▶ [SUPPLIED TEXT]
------------------------------------------------
# 3. Lists¶

This chapter will introduce you to the basic strategies for working with lists. The strategies provide functionality for composing and decomposing, sorting, filtering, mering as well as constructing new abstractions from basic lists, such as associative lists.

Every value in Stratego is a term. This is also the case for lists. You can write the list 1, 2, 3 as `Cons(1,Cons(2,Cons(3,Nil)))`, which is clearly a term. Fortunately, Stratego also provides some convenient syntactic sugar that makes lists more readable and easy to work with. We can write the same list as `[1,2,3]`, which will be desugared internally in the the term above.
------------------------------------------------
▶ [TRY IT]
From the text on lists in Stratego, list all three forms in which the list of the numbers 1 to 3 is written, in order of appearance.

▶ [DATA BLOCK]
------------------------------------------------
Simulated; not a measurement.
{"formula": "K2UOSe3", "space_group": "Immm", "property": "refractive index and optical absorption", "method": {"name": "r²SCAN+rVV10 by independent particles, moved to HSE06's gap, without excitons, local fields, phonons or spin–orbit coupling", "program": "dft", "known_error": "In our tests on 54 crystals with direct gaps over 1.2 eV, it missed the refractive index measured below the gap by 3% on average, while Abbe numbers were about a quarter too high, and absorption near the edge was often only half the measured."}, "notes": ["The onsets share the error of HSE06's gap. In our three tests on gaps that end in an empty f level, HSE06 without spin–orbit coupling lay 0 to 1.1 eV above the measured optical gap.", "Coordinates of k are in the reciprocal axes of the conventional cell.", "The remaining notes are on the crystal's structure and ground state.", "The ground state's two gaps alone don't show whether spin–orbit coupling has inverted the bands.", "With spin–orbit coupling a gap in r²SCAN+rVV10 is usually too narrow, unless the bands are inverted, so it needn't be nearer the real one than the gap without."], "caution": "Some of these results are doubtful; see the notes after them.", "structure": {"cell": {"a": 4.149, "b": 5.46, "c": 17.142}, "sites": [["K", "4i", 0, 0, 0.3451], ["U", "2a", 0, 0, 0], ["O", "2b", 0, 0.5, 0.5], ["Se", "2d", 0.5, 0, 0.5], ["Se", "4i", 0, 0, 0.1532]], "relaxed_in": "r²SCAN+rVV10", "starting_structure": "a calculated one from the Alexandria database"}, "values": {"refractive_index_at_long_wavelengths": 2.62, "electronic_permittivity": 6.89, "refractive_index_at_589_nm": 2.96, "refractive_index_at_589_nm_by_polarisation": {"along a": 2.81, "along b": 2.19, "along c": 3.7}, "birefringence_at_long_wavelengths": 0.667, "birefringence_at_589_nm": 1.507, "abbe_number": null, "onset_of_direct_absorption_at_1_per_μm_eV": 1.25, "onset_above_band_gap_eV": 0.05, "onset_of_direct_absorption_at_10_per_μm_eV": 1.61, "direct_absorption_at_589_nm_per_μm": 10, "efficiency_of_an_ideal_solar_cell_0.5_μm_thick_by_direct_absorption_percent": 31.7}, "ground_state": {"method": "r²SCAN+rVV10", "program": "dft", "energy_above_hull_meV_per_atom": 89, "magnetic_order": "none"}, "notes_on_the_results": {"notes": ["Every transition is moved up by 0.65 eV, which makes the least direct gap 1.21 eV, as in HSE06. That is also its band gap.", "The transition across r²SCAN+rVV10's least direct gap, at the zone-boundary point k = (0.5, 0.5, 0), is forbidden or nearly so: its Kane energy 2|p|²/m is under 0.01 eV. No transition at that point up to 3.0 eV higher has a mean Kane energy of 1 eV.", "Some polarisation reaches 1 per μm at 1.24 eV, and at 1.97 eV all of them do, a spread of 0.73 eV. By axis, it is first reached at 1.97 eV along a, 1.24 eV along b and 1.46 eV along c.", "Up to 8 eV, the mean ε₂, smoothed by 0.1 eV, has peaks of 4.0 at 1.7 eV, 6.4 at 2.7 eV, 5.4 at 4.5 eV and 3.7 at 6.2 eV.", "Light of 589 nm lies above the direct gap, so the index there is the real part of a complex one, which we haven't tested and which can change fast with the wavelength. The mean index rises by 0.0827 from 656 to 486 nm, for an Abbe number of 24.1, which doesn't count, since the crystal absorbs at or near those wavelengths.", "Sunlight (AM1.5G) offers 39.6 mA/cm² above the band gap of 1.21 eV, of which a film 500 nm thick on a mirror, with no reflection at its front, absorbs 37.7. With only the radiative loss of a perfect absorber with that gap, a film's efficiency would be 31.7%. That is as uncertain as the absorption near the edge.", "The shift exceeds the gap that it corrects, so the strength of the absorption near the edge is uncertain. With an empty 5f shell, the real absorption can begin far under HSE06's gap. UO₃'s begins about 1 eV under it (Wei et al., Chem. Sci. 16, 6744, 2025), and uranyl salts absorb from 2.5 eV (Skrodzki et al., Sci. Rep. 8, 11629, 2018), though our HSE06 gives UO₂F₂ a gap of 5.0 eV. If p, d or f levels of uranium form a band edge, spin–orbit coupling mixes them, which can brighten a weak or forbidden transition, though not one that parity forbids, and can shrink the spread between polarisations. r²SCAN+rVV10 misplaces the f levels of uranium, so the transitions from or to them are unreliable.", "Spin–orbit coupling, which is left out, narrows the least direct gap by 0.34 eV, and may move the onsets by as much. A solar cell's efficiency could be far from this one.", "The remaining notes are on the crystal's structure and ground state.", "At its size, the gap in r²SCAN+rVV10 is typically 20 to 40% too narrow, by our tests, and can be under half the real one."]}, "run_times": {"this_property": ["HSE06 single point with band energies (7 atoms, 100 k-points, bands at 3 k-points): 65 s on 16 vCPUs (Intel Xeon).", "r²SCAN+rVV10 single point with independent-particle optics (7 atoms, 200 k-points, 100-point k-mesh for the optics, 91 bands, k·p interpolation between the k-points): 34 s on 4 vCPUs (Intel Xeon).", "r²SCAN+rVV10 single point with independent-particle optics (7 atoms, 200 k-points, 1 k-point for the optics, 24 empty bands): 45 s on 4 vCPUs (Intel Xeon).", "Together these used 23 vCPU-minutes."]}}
------------------------------------------------
▶ [ANSWER BELOW]
- 1, 2, 3
- `Cons(1,Cons(2,Cons(3,Nil)))`
- `[1,2,3]`